In American Hustle, there is no hero or villain. Rather, Director David O. Russell is doggedly fair; determined to prevent any one character from collapsing into caricature, Russell permits each to both seduce and revolt us. The result is simultaneously baffling and intriguing.
Professional con man Irving Rosenfeld, played by Christian Bale, is a devoted father and subservient husband with an uncomfortably large conscience. Bradley Cooper is Richie DiMaso, a conniving FBI agent with a fear of mediocrity and anonymity. Amy Adams is Sydney Prosser, a sexy, dangerously credible con woman whose deepest desire is to simply “be real.” When Irving first meets Sydney, she is desperate to leave behind her past life as a stripper. Irving’s work as a con man appeals to Sydney as an opportunity for her to don an alternative identity. When DiMaso uncovers Sydney’s secret, she and Irving are forced to assist DiMaso in his grand plan to entrap multiple politicians and catch mobsters.

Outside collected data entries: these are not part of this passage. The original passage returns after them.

At the DFT-HSE06 level, a (100)-oriented surface of rubidium silver bismuth chloride (Rb2AgBiCl6) [I4/m] (3.7 Å film) shows a calculated minimum direct energy gap of 1.104 eV.
According to DFT-PBEsol, a (010)-oriented surface of thallium bismuth selenide (Tl5BiSe4) [C2/m] (4.3 Å film) has a calculated minimum direct energy gap of 1.426 eV.
According to rev-vdW-DF2, a (110)-oriented surface of scandium indium aluminum nitride (Sc2InAlN4) [P4mm] (11.1 Å film) has a calculated minimum direct energy gap of 0.879 eV.
According to DFT-HSE06, a (010)-oriented surface of lutetium bismuth oxide (LuBiO4) [C2/c] (16.4 Å film) has a calculated minimum direct energy gap of 2.441 eV.
At the HSEsol level, a (100) surface slab of rubidium indium iodide (RbIn4I5) (about 11 Å thick ({310} on the underlying cubic axes), with Tl for the outermost In) shows a calculated minimum direct energy gap of 2.444 eV.
According to DFT-HSE06, the (100) surface of InAlSb2 [P-4m2] (6.7 Å film) has a calculated minimum direct energy gap of 1.024 eV.
According to DFT-HSE06, cesium rubidium thallium antimonide (CsRbTlSb) [Imm2] has a calculated minimum direct energy gap of 1.015 eV.
At the rVV10 level, a sheet of SnZnS2 [Cm] (3 layers) shows a calculated minimum direct energy gap of 1.818 eV.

rhombohedral NiPd<sub>3</sub>PtZr (R3m, no. 160)
functional: SevenNet-l3i5 (machine-learned potential)
remark: doubtful: the cell and its end members may not have kept one structure
ΔE<sub>mix</sub> vs. F-43m ZrPtNi<sub>4</sub> and F-43m ZrPtPd<sub>4</sub>: -3.274 meV/atom

orthorhombic Ni<sub>2</sub>Pd<sub>2</sub>PtZr (Imm2, no. 44)
functional: DFT-LDA
remark: doubtful: the cell and its end members may not have kept one structure
ΔE<sub>mix</sub> vs. F-43m ZrPtNi<sub>4</sub> and F-43m ZrPtPd<sub>4</sub>: 11.12 meV/atom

Computed values

InGaZnO4 quenched into the amorphous state at 270 K ps⁻¹, In atom (bonded to 5 O; to 6 O without the defect; 2.36 Å from the defect) at an O vacancy (charge +2; the missing O was bonded to 2 In and 2 Zn; nearest metals In at 2.4 Å, Zn at 2.4 Å, In at 2.4 Å, Zn at 2.5 Å and Zn at 3.2 Å) / HSE06 on r2SCAN geometries (remark: such values missed their lab check, which had only other elements; a learned potential made the glass) / ¹¹⁵In C_Q: -307 MHz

Under Russell’s direction, what could seem like inconsistencies in the characters come across instead as nuances, a feat that is impressive enough to redeem and even enchant the otherwise clunky plot of this Oscar favorite. Russell is also uninterested in simply drafting two opposing armies of characters. Instead, the primary conflict at hand is not between people but between two forces: change and stasis. Characters in American Hustle defend both—Irving’s wife Rosalyn at one point says, “I don’t like change. Sometimes I think I’ll die before I change,” while Sydney wishes to leave all remnants of her former life behind. From American Hustle’s very first scene, in which we are unfortunately privy to the elaborate process of styling Irving’s comb-over, characters either consciously or subconsciously resist change. But Russell tells us: don’t resist the American hustle; sit back and enjoy the ride.